I always wonder why I still have to hurt myself like this. It's not that I don't want to be happy but I do believe there is no happy ending, and that he is not my happy ending. Before he has hurt me a couple of times "unintentionally" as he claims, but still I doubt it after he had seemingly honestly told me the truth about his exploits I had caught him doing not so long ago. That, I cannot forgive.
He always tells me I'm the most important, like he cannot live without me and he really cares for me but what does he do? He just makes me cry over "trivial" matters, but those small things count more to me than of other things he does for me. I don't think he's particularly being transparent with me, and that he's always doing this to hurt me. He was wired like that.
Although when I read his sweet nothings and remember his loving gestures, I fail to remember how hurt I was and how I cried endlessly for nights while I am having our son. Those nights I felt so alone that he wasn't there to support me were the longest and saddest I ever had. The days where I went to the OB alone made me hate myself for carrying his child and bearing all the stress coming from it. Good thing I was able to handle it, if not for the love I had for our little boy--that he seriously didn't have at first when I felt it already.

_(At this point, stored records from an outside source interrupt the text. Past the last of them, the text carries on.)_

Surrogate-model predictions:

[ML-r2SCAN+rVV10 shifted to the HSE06 gap] C12H12Cl2CuN8O8 in C2/m: constringence = 34.1
[ML-r2SCAN shifted to the HSE06 gap] Sr(HF₂)₂ in #70: constringence = 118
[ML-r2SCAN shifted to the HSE06 gap] Co(SO₄)F in #12: constringence = 5.28
[ML-r2SCAN shifted to the HSE06 gap] Ac₂TeSF₂ in #164: constringence = 12.7
[ML-r2SCAN+rVV10 shifted to the HSE06 gap] ScK(CH₂)₂ in #6: constringence = 12.3
[ML-r2SCAN+U shifted to the HSE06 gap] Ba3Cr2O8 in C2/c: constringence = 17.1
[ML-r2SCAN+rVV10 shifted to the HSE06 gap] Rb₂CO₃ in #12: constringence = 67
[ML-r2SCAN+rVV10 shifted to the HSE06 gap] ordered Rb₀.₇₅K₀.₂₅Br in #139: constringence = 39.0
[ML-r2SCAN shifted to the HSE06 gap] B3Sb5O12 in I-43m: constringence = 24.3
[ML-r2SCAN+rVV10 shifted to the HSE06 gap] C₁₆H₁₅Cl₃Se₂ in #2: constringence = 14.2
[ML-r2SCAN shifted to the HSE06 gap] Fr₂AgNdF₆ in #225: constringence = 71
[ML-r2SCAN+U shifted to the HSE06 gap] Sr3MnO5 in I4/mcm: constringence = 13.4
[ML-r2SCAN+rVV10 shifted to the HSE06 gap] HfGeF8 in Cmmm: constringence = 96
[ML-r2SCAN shifted to the HSE06 gap] NaBeH2F in P4/mmm: constringence = 45.8
[ML-r2SCAN shifted to the HSE06 gap] Sr₃In₂MoO₉ in #157: constringence = 17.4
[ML-r2SCAN+rVV10 shifted to the HSE06 gap] Fe(SH)I in #186: constringence = 11.4
[ML-r2SCAN+U shifted to the HSE06 gap] U3In2Cu6P6O27 in I-42m: constringence = 16.6
[ML-r2SCAN shifted to the HSE06 gap] LiHgInF6 in P42nm: constringence = 51.2
[ML-r2SCAN shifted to the HSE06 gap] CsMgPdF₅ in #74: constringence = 43.2
[ML-r2SCAN+rVV10 shifted to the HSE06 gap] C₈H₈Se₂O₆ in #14: constringence = 21.3
[ML-r2SCAN shifted to the HSE06 gap] Ba₃TaN₃H₂ in #185: constringence = 11.7
[ML-r2SCAN+rVV10 shifted to the HSE06 gap] C5H6BrFP4 in C2/c: constringence = 16.8
[ML-r2SCAN shifted to the HSE06 gap] K2Tl4Sn2GeF18 in P-31c: constringence = 41.4
[ML-r2SCAN+rVV10 shifted to the HSE06 gap] B₁₆H₁₈Cl₂N₄ in #2: constringence = 30.5
[ML-r2SCAN+rVV10 shifted to the HSE06 gap] BC₉N₂Br₂Cl₅F₂ in #2: constringence = 10.0
[ML-r2SCAN shifted to the HSE06 gap] Cs3Pb2PaO6 in P-3m1: constringence = 19.3
[ML-r2SCAN shifted to the HSE06 gap] ordered Rb₀.₇₅Cs₀.₂₅F in #65: constringence = 85
[ML-r2SCAN+rVV10 shifted to the HSE06 gap] C₇H₁₀Al₃FNO₁₂Sb₃ in #2: constringence = 33.5
[ML-r2SCAN shifted to the HSE06 gap] BaTi4(PO4)6 in R-3: constringence = 24.7
[ML-r2SCAN+U shifted to the HSE06 gap] Ca₃MnO₅ in #140: constringence = 12.8
[ML-r2SCAN shifted to the HSE06 gap] Rb2Pb(CO3)2 in R-3m: constringence = 35.8
[ML-r2SCAN+rVV10 shifted to the HSE06 gap] Si2HCsN8 in Pc: constringence = 42.9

I cursed him and hurt him, but still I feel like I'm gonna cry every time I do that. Once, he has seen me breakdown and do all the hurtful physical things to him, but he didn't learn from that. He knows that sooner or later I will cool down and we'll settle things right. But I never forget what he's done. I always go back to it whenever I feel bad about something he did, or whenever I think he's doing something wrong. Trust will never be present (because from the very start of our boyfriend-girlfriend relationship, I have not trusted him), therefore true, unadulterated love won't be here as well.
I don't know how long will this be, or how far can I go from what I'm doing to him…. But for sure, he wouldn't be around next time to understand me, or to hug me when I'm throwing tantrums, or to give me a tissue when I'm bursting in tears. He would not kiss me anymore, hold my hand when I'm just beside him, or hug me tightly with no particular reason. I will surely look for that and for the great sex we had.
The thing is, I cannot say I love you when I am not that sure; nor I cannot tell you how I feel because you will have high hopes of me.